Like most web-savvy media outlets, NPR as a rule typically “tags” its stories with an invitation to go visit its Web site to SEE more information or related elements for one of its on-air stories.
But, what happens when those related elements are a requirement to understand the story?
Even with a photo or a video, some stories are tailor-made as text stories.
As I had my Cheerios and buttered bagel this morning, I listened with great disappointment to an NPR story on Scott Simon’s Weekend Edition that I thought miserably failed the “Is this a radio story” test.
I’ve waited a couple of hours for NPR to post the audio so I could listen again, to make sure I wasn’t passing judgment too quickly or missing the real focus of the story.
Now that the audio is online and I’ve heard it second time, it seems I wasn’t wrong. This just doesn’t work for radio. It’s a good story, but for my favorite medium– TV.
It Just Doesn’t Work
The headline on the NPR’s web site says “An Unlikely Pair Pictures Havana”
How do you show pictures on radio?
Well-written radio copy can describe a scene and you can picture it in your mind. But, that only goes so far. If visuals and the gathering of those visuals are the story, the news reporter stretches and likely exceeds the limits of our aural senses.
To fully understand Debbie Elliott’s story about Nestor Marti and Chip Cooper’s collaborative project in Old Havana, you have to visit NPR’s Photo Blog, The Picture Show.
Was this really about Getting You to the Web?
And maybe that’s what the story was about– driving traffic to NPR’s Web site. Sorry to be cynical.
I looked forward to hearing this story because it featured one of our beloved University of Alabama alums doing a story about one of our great professors, Chip Cooper, who is a colleague and friend.
The Alabama Cuba Initiative is featured and I wanted to hear what others around the world could learn about it.

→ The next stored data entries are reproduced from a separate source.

When Zr3Fe2Ir (110) in P4/mmm (9.0 Å thick film) is calculated with LDA, the net magnetic moment μ is 0.23 μB/atom.

We ran HISS on neutral antisite Ag on the In sublattice (Ag_In) in SrAgIn2 in Cmcm (32-atom host supercell) and found that its mean density of states in a window of roughly ±0.4 eV centred on EF is 0.320 states/eV per atom.

We ran PBEsol on a neutral Se vacancy (V_Se) (site 1 of 3) in MgZn5S3Se3 in Cm (36-site supercell, all Δμ = 0 relative to the elemental phases) and found that its ΔEf is 3.46 eV.

We ran r2SCAN+rVV10 on a Sn atom occupying an In lattice site (Sn_In) in InGaS3 in P61 (1/6 substitution) and found that its substitutional energy is 1.45 eV.

We ran TM on a Bi atom occupying a Pb lattice site (Bi_Pb) (site 2 of 7) in Pb7S3Se3Te in P1 (1/14 substitution) (remark: doubtful: it includes the strain energy of another functional's geometry) and found that its substitutional energy is 0.84 eV.

When In2TeSe in P-3m1 is calculated with r2SCAN+D3(BJ), the theoretical direct band gap is 0.625 eV.

We ran BLYP on a neutral Ti-on-Al antisite (11-fold site) in TiIrAl5 in P4/mmm (28-atom cell) and found that its mean density of states in a window of roughly ±0.4 eV centred on EF is 0.456 states/eV per atom.

When a slab cut parallel to the (100) plane of TaGeSb (around 7 Å in thickness, indices relative to the ordered structure's axes, outermost Ta exchanged for Zr) is calculated with PBEsol, the theoretical Eg is 0.00 eV.

When Al2BAs3 (010) in Imm2 (22.8 Å thick film) is calculated with HSE06, the ionization potential is 5.04 eV.

When ordered Mg2.5Zn0.5Ag in Pbam is calculated with HSE06, the mean density of states in a window of roughly ±0.4 eV centred on EF is 0.259 states/eV per atom.

We ran LDA (VWN) on a freestanding sheet of MgBrAt in C2/m (layer number N = 1) (remark: doubtful) and found that its hole eff. mass (directional harmonic avg.) is 0.400 m0.

We ran HSE06 on Y2BiSbO8 (010) in Cmmm (7.2 Å thick film) and found that its theoretical direct band gap is 2.410 eV.

We ran PBEsol on Ga5Al3Sb8 in Cm and found that its formation enthalpy is -0.11 eV/atom.

When FeGe in Pm-3m is calculated with SCAN (remark: doubtful), the mean density of states in a window of roughly ±0.4 eV centred on EF is 0.349 states/eV per atom.

When ThCr2Si2-type BaRu2As2 (101) (7.8 Å thick film) is calculated with PBEsol, the WF is 4.23 eV.

We ran r2SCAN+SOC on HfZr5P6 in C2/m and found that its mean density of states in a window of roughly ±0.4 eV centred on EF is 0.495 states/eV per atom.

At the r2SCAN+rVV10 level, elpasolite NaCs2SbCl6 (311) shows a surface energy σ of 0.3 J m⁻².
Compound	Space group	System	Functional	FWHM of the defect emission band at 300 K [eV]	Huang-Rhys factor of the defect
CdGa2S4	No. 5	S-site P	the study of a defect (r2SCAN, along one configuration coordinate)	0.42	23.8
Al2Te5Zn2	No. 4	Te-site Sb	the study of a defect (r2SCAN, along one configuration coordinate)	0.32	15.3
Al2BrI2P	No. 122	I-site Te	the study of a defect (r2SCAN, along one configuration coordinate)	0.37	14.3
Bi2Cd3I12	P-31m	Sn on Bi's site	the study of a defect (r2SCAN+rVV10, along one configuration coordinate)	0.36	33.5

{"compound": "baddeleyite-type hafnium(IV) oxide", "system": "arsenic on the oxygen site, at the O site with 4 Hf neighbors (average distance 2.20 Å), spin moment 0 μB in the +3 charge state and 1 μB in the +2 charge state, with the +2 charge state in a metastable structure", "method": "r2SCAN", "remark": "it has rearranged away from the named sites; one charge is never the lowest (negative U); the host also self-traps holes; such barriers missed their lab check, and real ones can be far lower", "classical activation energy for hole capture at charge +2, from the CC diagram [eV]": 0.25}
First-principles data

- 2H-AlN, interstitial Fe (Fe_i), defect charge +1, spin magnetic moment 3 μB: DFT-r2SCAN distance from Fe to each of its 4th through 6th closest Al neighbors 2.43 Å, k_stretch(Fe–Al) for the 4th–6th nearest Al 4.9 eV/Å²
- zincblende AlAs, interstitial Fe (Fe_i), neutral defect with 2 unpaired electrons: DFT-HSE06 Fe-Al bond length (4 nearest Al atoms) 2.51 Å, harmonic iron–aluminum stretch constant for the 4 closest aluminum atoms 2.3 eV/Å², Fe-As bond length (6 nearest As atoms) 2.84 Å, harmonic iron–arsenic stretch constant for the 6 closest arsenic atoms 0.8 eV/Å²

DFT results

Formula  Space group  Case  Method  Volume [Å^3/atom]
SnGeSiO6  P312  -4.5% (0001) biaxial strain  r2SCAN  9.1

Q: What does r2SCAN give for MgDy2Ge2 (P4/mbm, no. 127)?
A: The reflectance (450 nm) is 47 %, the reflectance (550 nm) is 48 %, the reflectance (633 nm) is 47 % and the reflectance (650 nm) is 46 %.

| formula | symmetry | method | result |
|---|---|---|---|
| CaIn7Sn | Cm | r²SCAN | crystal density 6.61 g/cm^3; cohesion energy 2.62 eV/atom; Fermi-level density of states 0.41 per eV per atom |
| tetragonal strontium copper arsenide SrCu₂As₂ | I4/mmm | r²SCAN | ΔHf -0.60 eV/atom |
| tetragonal Th₂Al intermetallic | I4/mcm | PBEsol | electrical resistivity due to phonon scattering at room temperature along the least resistive direction 25.44 μΩ-cm; maximum-to-minimum directional resistivity ratio 1.78; phonon-limited electrical resistivity at 77 K from the Ziman formula 7.52 μΩ-cm; temperature coefficient of the phonon-limited resistivity at room temperature 0.35 % per K; electron momentum relaxation time at room temperature (Drude model) 7.9 fs; DFT-PBEsol intraband plasma frequency 4.16 eV |
| monoclinic Dy₂OS₂ | P2₁/c | r²SCAN | bulk modulus B0 100 GPa |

{"formula": "Zr5BN4", "sg": "I4/m", "xc": "DFT-r2SCAN", "atomic volume [A^3/atom]": 12.5}
{"formula": "ordered Ba₀.₂₅Sr₀.₇₅TiO₃", "sg": "#107", "xc": "DFT-r2SCAN", "atomic volume [A^3/atom]": 12.2}
{"formula": "Ba2Yb(BO3)2Cl", "sg": "P21/m", "xc": "DFT-r2SCAN", "atomic volume [A^3/atom]": 15.7, "measured": "volume = 15.70 Å³/atom (diffraction)"}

But when you write works like he had to “ditch his trusty tripod” or “you can see that in a striking portrait of an old man,” these are clues that maybe this is a story you do with a video camera.
Having heard Debbie Elliott say recently during a return to her alma mater that she is not one for being on camera, I suspect she would not have done this story if it required video.
No matter how visual of a storyteller you are. And, Debbie is one of the best, this was NOT the best story for radio.
When you see “shots like this” and we can’t see the shots, the story falls flat.
Elliott tells us about “Havana: Side by Side,” an exhibit that is going to be captured in a book.
Maybe when that book comes out, we’ll SEE The images in a great video story– perhaps one by Debbie Elliott for one of NPR’s TV partners?